In the cases that I have been involved with in which juries are being selected, I have seen this happen a few times.
As a practical matter, most trial lawyers follow the rule that if someone really, really doesn't want to be on your jury, that you don't want him either (regardless of his likely position on the merits as he may lead to a hung jury or mistrial) and will not contest a challenge for cause even if the potential juror is not legally eligible to be struck but obviously is very unhappy with having to serve.
But, judges don't want to start a rush to get out of jury duty and want to discourage this and use a variety of tactics to do so.
One of the most common approaches that judges take is to extensively probe the potential juror about why he intends to vote as he does in the (usually successful) hope of finding a reason that would not apply to every possible case that could come before the court. (The person making the B.S. claim that he'd find the person guilty usually isn't smart enough to see this coming.)

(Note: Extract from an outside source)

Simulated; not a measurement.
{"material": "amorphous In₄₀Ga₃₃Zn₂₇ oxide", "nominal_atomic_percent": {"Ga": 13.95, "In": 16.91, "O": 57.72, "Zn": 11.42}, "how_its_cells_were_made": "The learned potential PET-MAD-S 1.6 cooled 6 melts of about 97 atoms (starting temperature 3100 to 3500 K) at 67 to 76 K/ps, with its pressure corrected to DFT's, to 45% of their starting temperature, and then to 300 K in a few ps. VASP, in r²SCAN+rVV10 without spin, then relaxed each glass's atoms and volume at 0 K. Springs kept the hot anions from pairing. So fast a quench leaves more disorder than a real glass has, and the composition may really crystallise or unmix.", "cell": "Number 1 of 5. One cell's values scatter about the glass's.", "atoms_in_the_cell": {"Ga": 14, "In": 16, "O": 56, "Zn": 11}, "structure": {"method": "A learned potential's quench, last relaxed in r²SCAN+rVV10 by our DFT code.", "cubic_cell_side_angstrom": 10.754, "positions_angstrom": {"Ga": [[1.66, 10.64, 6.7], [8.08, 1.22, 3.58], [2.44, 8.68, 4.16], [0.56, 6.6, 7.63], [1.05, 5.15, 10.41], [3.89, 5.59, 5.14], [4.76, 1.68, 9.12], [0.89, 3.84, 5.85], [6.5, 10.47, 5.98], [5.4, 5.7, 2.24], [3.78, 9.79, 9.1], [6.85, 8.06, 1.04], [4.34, 6.75, 10.15], [3.46, 7.7, 7.16]], "In": [[10.62, 3.27, 2.68], [9.26, 9.21, 6.71], [7.14, 10.17, 9.1], [9.39, 2.51, 10.31], [9.17, 1.78, 6.71], [9.02, 5.53, 1.25], [7.04, 4.27, 4.6], [6.61, 3.07, 1.38], [1.65, 8.07, 0.66], [3.17, 3.19, 2.31], [4.56, 0.53, 3.2], [6.69, 4.03, 9.06], [6.64, 6.97, 7.02], [3.49, 4.71, 8.12], [2.1, 0.61, 0.4], [4.05, 2.4, 5.88]], "O": [[7.83, 0.18, 7.26], [5.04, 5.24, 9.4], [7.62, 6.02, 5.42], [8.28, 7.21, 0.29], [10.61, 3.91, 0.62], [10.73, 5.52, 6.19], [6.98, 8.11, 2.86], [0.22, 2.58, 4.66], [8.74, 2.38, 2.19], [2.66, 6.35, 0.03], [0.44, 9.73, 0.22], [7.09, 4.9, 2.57], [6.45, 1.25, 2.52], [9.87, 5.33, 3.2], [3.73, 1.4, 1.42], [2.68, 4.32, 6.04], [8.67, 0.45, 10.23], [5.01, 4.01, 4.82], [5.37, 6.97, 0.91], [5.27, 0.81, 5.25], [2.31, 6.51, 8.01], [0.44, 1.47, 9.89], [6.09, 2.25, 10.21], [4.69, 6.18, 6.75], [1.71, 4.41, 2.93], [7.79, 8.4, 8.14], [8.77, 10.43, 2.46], [10.59, 0.07, 7.31], [0.24, 6.46, 0.84], [4.78, 4.13, 1.54], [2.27, 1.61, 6.77], [8.4, 2.88, 8.37], [2.71, 9.41, 7.57], [7.95, 4.09, 0.07], [5.28, 0.01, 8.43], [8.08, 2.52, 5.01], [0.89, 1.28, 2.15], [3.17, 1.94, 4.0], [7.8, 5.64, 8.21], [4.56, 8.03, 8.79], [3.08, 0.99, 9.34], [1.53, 10.13, 4.93], [1.48, 7.98, 2.78], [7.98, 10.56, 4.82], [10.51, 5.63, 9.06], [4.84, 3.01, 7.8], [6.41, 9.62, 0.22], [10.44, 8.13, 8.09], [2.11, 3.91, 9.44], [3.11, 9.46, 0.04], [2.81, 7.37, 5.41], [10.75, 3.09, 7.3], [4.02, 9.35, 3.46], [9.63, 8.2, 4.99], [5.97, 8.69, 5.9], [4.58, 6.44, 3.66]], "Zn": [[9.43, 4.54, 7.82], [1.53, 2.3, 8.5], [7.47, 0.18, 1.1], [10.36, 10.67, 1.63], [1.4, 1.11, 4.08], [10.44, 10.48, 9.34], [0.92, 6.16, 2.73], [8.94, 7.1, 9.22], [9.46, 6.3, 4.85], [8.46, 8.95, 3.71], [5.46, 8.17, 4.07]]}}, "density": {"method": "The volume that VASP's r²SCAN+rVV10 gave after the learned potential's quench.", "known_error": "It was 4% from the measured density (root mean square) in 45 oxide glasses and dense films.", "g_per_cm3": 5.91}, "thermal_conductivity": {"method": "Calculated by the harmonic theory of Allen and Feldman, in r²SCAN+rVV10 without spin, by our plane-wave PAW DFT code. That relaxed the cell's atoms again at its volume, to 0.003 eV/Å, and found its force constants by perturbation theory, at 500 eV and Γ. They were interpolated to 4×4×4 wavevectors, with the long-ranged forces of the Born charges. A mode's diffusivity sums its couplings to the others by the heat flux, and we gave that sum's delta function a Gaussian's standard deviation of 1 meV, which is four spacings of the lower half of the modes. The modes have Bose–Einstein statistics, and the structure is frozen at every temperature. Anharmonicity, the long free paths of sound waves, any electrons' heat and a film's interfaces are left out.", "known_error": "It usually reads low, and it failed its check on films. For about 55 bulk oxide glasses at room temperature, it gave a median 0.8 of the measured value, and 0.65 to 1.1 for eight in ten. About a quarter of those were measured as diffusivities, which we multiplied by our own heat capacities. For 19 oxide and nitride films the median was 0.8 too, but that range was 0.5 to 1.6, and it predicted the changes between one laboratory's films no better than assuming none. In–Zn and In–Ga–Zn oxides read 0.45 to 0.75, and no oxide of Hf or Zr could be checked. Other temperatures are nearly unchecked, and the cold values can be much lower still, as Si₃N₄'s was at 100 K.", "at_300_k_w_per_m_k": 0.747, "along_x_y_and_z_at_300_k_w_per_m_k": [0.665, 0.803, 0.773], "by_temperature_w_per_m_k": {"100 K": 0.439, "150 K": 0.565, "200 K": 0.65, "250 K": 0.707, "300 K": 0.747, "400 K": 0.795, "500 K": 0.821, "600 K": 0.837}}, "dielectric_response": {"method": "Perturbation theory in r²SCAN+rVV10 by our DFT code, on a shifted 2×2×2 mesh, with the ions' part from the harmonic modes at Γ. One soft mode can dominate that part in a cell.", "known_error": "These weren't themselves checked against measurements. In 356 oxide cells both constants were a median 2% above those of a method in VASP, whose static constant erred by about 25% against measured oxides. That one was 1.6 to 1.8 times too high for five of nine films with much La or Zr, and only 0.4 to 0.6 of the four highest measured constants, those of Nb₂O₅, SrTa₂O₆, LaLuO₃ and a bismuth borate.", "electronic_dielectric_constant": 4.07, "static_dielectric_constant": 12.2, "mean_born_charges_e": {"Ga": 2.93, "In": 3.18, "O": -2.05, "Zn": 2.08}}, "notes_on_the_results": {"remarks": ["One melt gave no relaxation. The relaxation stalled."]}, "run_times": ["r²SCAN+rVV10 relaxation, perturbation theory with a field and Allen–Feldman sums in our DFT code (97 atoms): 565 s on 16 vCPUs (AMD EPYC)."]}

For example, the potential juror might say that he doesn't believe in drug laws, or that he can't be impartial to immigrants since his cousin was murdered by an immigrant.
Once a judge pins down a reason like that, the judge will often announce that the juror is striken from the pool for this particular case but will stay in the jury pool for the next week or so, until a case that does not present such a problem arises and that the prospective juror must appear each day, all day, until he is seated on a jury or rejected for a reason other than this particular cause.
This leaves the smart alec screwed relative to his original goal to get out of jury duty, and discourages others from following suit.
I've seen this done several times, so I think that it must be something that they teach judges in their annual judicial education seminars.